I did some research on the current Christian cultural understanding of the word “lust”. The definitions were all over the map and resulted in a variety of conclusions about our attitudes toward it. So, for the purpose of our discussion, I am going to draw a relationship between Pope John Paul’s personalistic norm and lust. The personalistic norm states: “The person is a good towards which the only proper and adequate attitude is love.” Lust and the God kind of self-giving, self-sacrificing love cannot coexist. There are no exceptions. We do not lay aside our call to image God’s love in order to experience intimate marital relations. The second piece of the personalistic norm describes lust. “The person cannot be treated as an object of use and as such the means to an end.” Using another human person (or even using our own body-selves) to satisfy our appetites is called lust and is a deep offense to love.

I find that men and some women, have a hard time with this message. It is extremely difficult to imagine a life without lust, even in the context of marriage and relations with one’s spouse. I sincerely believe that this is a result of our acceptance of lust as a natural part of the male life experience. Some would go so far as to say that God created men to be lustful. Our generally accepted solution for this inevitability in life is for men to marry and wives to do whatever it takes to satisfy their lusts. I would propose that every woman (and some men) are offended by this “solution” at some level and much damage has ensued.
# # # # #
• **Tasks for this exercise**:
(A) Using the passage on lust, answer these short questions.
(i) According to the personalistic norm, what is the only proper and adequate attitude toward a person?
(ii) As what may the person not be treated, according to the second piece of the norm?
(iii) What generally accepted solution does the writer describe for the inevitability of lust in men's lives?
(B) In one to three sentences, explain why, according to the passage on lust, the writer chooses to draw a relationship between Pope John Paul's personalistic norm and lust.

• **Extracted information**:
# # # # #
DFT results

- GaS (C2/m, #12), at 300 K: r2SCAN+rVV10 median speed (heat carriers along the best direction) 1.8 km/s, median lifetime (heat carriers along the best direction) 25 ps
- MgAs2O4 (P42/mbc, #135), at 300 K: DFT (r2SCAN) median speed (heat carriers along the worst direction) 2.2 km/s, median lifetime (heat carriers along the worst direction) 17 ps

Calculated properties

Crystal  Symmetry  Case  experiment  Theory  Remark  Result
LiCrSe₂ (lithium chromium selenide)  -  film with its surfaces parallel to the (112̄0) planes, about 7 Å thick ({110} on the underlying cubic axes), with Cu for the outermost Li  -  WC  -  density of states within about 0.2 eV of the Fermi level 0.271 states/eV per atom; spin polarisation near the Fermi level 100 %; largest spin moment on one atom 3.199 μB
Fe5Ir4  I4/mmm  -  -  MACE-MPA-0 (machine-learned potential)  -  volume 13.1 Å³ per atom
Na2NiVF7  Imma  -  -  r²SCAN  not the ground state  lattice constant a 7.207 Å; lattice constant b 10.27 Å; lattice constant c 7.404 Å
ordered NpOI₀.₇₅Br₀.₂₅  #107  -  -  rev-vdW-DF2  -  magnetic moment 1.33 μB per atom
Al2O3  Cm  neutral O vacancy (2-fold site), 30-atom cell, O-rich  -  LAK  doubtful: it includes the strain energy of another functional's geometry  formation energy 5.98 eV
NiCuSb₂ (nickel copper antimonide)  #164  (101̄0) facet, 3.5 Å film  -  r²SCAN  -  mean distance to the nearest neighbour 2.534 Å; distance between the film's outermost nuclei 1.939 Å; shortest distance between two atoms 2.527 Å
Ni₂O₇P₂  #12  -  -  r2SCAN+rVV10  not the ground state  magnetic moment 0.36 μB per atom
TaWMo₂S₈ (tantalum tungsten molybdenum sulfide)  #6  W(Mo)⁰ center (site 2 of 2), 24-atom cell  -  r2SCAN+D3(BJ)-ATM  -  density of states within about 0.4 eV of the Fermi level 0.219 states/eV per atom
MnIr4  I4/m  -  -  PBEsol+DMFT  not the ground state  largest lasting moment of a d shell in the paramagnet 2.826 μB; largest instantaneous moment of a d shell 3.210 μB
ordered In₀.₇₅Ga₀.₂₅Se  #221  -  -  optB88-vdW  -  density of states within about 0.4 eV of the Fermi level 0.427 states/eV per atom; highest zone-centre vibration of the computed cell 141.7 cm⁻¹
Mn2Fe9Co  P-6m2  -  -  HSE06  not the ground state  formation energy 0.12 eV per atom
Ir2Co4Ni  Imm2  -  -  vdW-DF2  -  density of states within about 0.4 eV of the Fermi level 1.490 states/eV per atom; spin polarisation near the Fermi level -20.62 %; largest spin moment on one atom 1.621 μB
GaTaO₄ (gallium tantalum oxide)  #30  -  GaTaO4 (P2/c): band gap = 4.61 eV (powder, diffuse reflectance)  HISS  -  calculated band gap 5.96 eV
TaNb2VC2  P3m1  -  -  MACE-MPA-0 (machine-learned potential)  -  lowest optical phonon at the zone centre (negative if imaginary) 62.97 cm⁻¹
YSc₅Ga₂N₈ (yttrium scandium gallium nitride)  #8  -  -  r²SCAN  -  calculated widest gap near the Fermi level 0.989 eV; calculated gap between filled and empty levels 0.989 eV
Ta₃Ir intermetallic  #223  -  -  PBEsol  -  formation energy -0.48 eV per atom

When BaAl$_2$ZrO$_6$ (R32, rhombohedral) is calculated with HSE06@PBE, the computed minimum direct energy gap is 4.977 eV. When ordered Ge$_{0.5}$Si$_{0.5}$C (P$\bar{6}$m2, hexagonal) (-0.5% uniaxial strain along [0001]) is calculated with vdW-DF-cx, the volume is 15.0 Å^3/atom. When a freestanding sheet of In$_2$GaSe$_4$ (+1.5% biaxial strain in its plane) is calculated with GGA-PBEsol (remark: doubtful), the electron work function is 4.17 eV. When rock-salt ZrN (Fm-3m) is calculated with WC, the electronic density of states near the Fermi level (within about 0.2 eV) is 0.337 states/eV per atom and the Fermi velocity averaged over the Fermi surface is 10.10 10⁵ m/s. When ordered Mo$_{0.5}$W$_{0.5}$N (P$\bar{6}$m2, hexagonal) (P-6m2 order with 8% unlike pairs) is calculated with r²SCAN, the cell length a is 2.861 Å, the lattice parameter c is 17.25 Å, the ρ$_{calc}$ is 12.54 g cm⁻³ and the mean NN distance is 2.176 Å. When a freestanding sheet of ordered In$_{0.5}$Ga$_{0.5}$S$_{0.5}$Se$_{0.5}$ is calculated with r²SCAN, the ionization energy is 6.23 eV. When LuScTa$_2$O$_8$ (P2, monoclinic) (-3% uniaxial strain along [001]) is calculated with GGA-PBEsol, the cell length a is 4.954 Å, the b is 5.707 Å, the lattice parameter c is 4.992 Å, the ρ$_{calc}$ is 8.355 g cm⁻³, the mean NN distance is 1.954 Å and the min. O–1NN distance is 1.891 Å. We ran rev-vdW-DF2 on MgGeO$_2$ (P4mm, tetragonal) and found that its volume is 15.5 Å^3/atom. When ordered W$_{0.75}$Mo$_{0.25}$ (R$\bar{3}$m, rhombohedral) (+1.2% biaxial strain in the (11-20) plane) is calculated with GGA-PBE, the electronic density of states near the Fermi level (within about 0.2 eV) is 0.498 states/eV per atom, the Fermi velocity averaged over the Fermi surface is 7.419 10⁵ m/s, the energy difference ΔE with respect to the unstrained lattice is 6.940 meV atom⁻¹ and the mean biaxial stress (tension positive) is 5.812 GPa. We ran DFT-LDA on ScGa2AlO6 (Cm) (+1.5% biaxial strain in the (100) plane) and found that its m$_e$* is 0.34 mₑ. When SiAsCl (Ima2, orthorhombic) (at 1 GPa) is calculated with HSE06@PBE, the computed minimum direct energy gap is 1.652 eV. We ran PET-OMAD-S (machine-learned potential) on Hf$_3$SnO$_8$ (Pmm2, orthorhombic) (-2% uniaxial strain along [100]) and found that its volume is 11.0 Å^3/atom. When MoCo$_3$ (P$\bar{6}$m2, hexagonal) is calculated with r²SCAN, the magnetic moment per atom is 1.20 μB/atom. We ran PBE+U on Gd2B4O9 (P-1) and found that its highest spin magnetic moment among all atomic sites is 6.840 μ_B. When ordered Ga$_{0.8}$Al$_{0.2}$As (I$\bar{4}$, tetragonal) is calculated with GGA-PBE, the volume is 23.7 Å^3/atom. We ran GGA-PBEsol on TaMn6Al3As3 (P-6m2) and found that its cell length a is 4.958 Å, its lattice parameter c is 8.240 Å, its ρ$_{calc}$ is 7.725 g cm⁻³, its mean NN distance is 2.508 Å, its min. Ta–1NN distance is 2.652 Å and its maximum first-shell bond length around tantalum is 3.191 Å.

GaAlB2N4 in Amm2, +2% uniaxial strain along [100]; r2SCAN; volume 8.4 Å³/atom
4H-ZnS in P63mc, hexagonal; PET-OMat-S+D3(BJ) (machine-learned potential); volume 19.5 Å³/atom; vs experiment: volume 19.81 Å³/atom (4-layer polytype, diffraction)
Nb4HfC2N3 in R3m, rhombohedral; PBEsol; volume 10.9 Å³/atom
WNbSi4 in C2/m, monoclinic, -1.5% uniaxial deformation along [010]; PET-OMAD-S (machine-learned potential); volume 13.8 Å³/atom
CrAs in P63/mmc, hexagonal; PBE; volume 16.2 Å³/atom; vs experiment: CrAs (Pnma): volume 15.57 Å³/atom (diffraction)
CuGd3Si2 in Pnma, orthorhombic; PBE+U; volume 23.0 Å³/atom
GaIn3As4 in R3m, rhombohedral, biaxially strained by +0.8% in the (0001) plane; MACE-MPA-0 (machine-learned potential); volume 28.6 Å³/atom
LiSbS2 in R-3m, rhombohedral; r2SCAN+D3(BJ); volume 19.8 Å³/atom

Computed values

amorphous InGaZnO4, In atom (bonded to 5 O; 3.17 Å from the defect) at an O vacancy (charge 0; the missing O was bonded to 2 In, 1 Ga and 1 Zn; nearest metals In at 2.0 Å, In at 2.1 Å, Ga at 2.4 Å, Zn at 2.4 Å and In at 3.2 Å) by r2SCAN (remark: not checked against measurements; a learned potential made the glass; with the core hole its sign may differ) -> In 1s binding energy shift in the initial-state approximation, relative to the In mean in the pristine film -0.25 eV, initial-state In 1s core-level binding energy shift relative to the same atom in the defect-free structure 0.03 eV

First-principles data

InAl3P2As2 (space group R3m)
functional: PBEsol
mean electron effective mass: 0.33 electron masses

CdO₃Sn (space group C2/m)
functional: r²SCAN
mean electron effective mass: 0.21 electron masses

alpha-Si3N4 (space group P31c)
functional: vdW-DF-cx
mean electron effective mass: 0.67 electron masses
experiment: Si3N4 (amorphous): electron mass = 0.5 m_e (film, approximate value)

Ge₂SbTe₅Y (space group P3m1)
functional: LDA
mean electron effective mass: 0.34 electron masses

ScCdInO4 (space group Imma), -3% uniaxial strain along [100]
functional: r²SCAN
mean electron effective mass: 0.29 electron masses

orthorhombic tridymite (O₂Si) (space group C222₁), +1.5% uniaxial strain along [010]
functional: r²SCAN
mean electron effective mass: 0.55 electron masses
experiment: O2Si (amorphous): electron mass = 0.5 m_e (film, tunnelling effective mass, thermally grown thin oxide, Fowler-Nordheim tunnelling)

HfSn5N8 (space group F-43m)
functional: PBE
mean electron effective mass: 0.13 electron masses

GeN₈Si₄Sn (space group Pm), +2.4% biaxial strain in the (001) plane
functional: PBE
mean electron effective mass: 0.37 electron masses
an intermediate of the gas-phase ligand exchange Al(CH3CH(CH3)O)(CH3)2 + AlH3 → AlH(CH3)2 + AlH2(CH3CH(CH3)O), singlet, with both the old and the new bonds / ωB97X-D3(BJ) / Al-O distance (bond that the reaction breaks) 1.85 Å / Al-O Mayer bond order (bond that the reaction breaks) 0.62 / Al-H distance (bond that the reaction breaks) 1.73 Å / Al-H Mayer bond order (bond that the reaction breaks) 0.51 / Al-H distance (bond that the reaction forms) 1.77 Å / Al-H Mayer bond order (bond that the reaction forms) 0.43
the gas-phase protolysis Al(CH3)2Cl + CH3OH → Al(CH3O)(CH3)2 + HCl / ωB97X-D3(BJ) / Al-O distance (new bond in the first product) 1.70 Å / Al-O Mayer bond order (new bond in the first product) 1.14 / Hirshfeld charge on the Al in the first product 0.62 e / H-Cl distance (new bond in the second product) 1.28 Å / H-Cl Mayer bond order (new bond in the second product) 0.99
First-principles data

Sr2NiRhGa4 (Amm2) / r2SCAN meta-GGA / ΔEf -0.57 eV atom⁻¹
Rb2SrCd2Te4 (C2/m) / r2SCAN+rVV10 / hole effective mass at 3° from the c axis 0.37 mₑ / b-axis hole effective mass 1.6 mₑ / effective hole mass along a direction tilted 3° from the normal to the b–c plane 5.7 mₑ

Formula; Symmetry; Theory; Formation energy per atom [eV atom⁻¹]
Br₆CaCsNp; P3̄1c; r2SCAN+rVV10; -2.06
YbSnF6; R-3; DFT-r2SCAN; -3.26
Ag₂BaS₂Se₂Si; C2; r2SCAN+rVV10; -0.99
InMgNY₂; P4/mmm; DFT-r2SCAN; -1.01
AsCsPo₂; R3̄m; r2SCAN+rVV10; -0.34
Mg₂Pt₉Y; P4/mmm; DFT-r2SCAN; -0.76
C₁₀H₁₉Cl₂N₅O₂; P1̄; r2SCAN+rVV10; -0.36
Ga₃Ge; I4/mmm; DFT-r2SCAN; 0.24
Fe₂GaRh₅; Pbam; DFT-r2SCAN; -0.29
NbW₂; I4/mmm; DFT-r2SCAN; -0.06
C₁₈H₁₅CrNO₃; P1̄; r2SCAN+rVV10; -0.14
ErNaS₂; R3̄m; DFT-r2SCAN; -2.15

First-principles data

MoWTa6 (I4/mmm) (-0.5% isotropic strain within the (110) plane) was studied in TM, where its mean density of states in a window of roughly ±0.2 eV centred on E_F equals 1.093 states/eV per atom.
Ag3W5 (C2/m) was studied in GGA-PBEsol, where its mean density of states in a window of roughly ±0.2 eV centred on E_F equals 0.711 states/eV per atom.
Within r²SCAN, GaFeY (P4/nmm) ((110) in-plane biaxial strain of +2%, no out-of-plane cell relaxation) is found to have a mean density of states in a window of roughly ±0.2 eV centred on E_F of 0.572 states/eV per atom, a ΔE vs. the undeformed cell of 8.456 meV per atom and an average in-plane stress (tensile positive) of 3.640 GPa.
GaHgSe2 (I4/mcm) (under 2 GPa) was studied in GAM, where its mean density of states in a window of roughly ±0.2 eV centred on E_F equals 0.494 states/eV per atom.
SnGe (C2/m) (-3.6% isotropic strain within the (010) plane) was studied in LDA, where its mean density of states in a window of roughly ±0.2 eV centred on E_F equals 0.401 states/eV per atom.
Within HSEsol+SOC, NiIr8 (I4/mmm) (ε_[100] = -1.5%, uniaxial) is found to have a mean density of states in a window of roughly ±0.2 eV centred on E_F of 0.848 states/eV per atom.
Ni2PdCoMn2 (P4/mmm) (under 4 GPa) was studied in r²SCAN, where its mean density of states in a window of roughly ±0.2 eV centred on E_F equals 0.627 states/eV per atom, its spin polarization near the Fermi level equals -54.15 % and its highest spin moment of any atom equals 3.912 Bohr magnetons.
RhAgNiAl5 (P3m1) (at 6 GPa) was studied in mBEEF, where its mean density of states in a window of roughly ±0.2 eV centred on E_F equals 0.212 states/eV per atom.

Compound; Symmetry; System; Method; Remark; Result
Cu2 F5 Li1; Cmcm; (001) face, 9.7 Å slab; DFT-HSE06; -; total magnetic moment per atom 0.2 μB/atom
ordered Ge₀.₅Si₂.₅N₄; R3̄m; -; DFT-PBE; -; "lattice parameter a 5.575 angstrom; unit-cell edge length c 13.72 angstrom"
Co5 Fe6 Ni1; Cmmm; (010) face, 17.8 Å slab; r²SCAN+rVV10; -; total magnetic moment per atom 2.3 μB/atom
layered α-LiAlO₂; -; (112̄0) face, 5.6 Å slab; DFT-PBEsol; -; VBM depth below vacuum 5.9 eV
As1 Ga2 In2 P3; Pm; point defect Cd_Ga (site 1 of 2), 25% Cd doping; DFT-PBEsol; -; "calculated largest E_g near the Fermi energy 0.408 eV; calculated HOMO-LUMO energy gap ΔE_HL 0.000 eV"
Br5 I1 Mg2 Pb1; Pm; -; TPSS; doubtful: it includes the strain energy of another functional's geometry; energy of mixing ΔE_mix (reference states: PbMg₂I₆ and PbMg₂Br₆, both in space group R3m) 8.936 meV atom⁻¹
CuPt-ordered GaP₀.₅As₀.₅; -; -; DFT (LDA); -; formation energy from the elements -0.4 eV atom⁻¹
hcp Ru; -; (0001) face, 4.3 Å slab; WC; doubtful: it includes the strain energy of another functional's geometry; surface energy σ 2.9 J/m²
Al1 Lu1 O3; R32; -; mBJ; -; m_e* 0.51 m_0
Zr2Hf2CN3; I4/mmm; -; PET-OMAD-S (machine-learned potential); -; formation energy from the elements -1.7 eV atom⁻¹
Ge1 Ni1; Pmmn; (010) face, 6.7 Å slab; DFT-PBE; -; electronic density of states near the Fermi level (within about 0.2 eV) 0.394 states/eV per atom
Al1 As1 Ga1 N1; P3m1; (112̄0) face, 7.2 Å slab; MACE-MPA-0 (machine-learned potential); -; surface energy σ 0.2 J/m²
# # # # #
• **Solutions below**:
(A)
(i) Love.
(ii) As an object of use and as such the means to an end.
(iii) For men to marry and wives to do whatever it takes to satisfy their lusts.

(B) The writer looked into the current Christian cultural understanding of the word "lust" and found definitions that were all over the map. These resulted in a variety of conclusions about attitudes toward it, so the writer relates lust to the personalistic norm for the purpose of the discussion.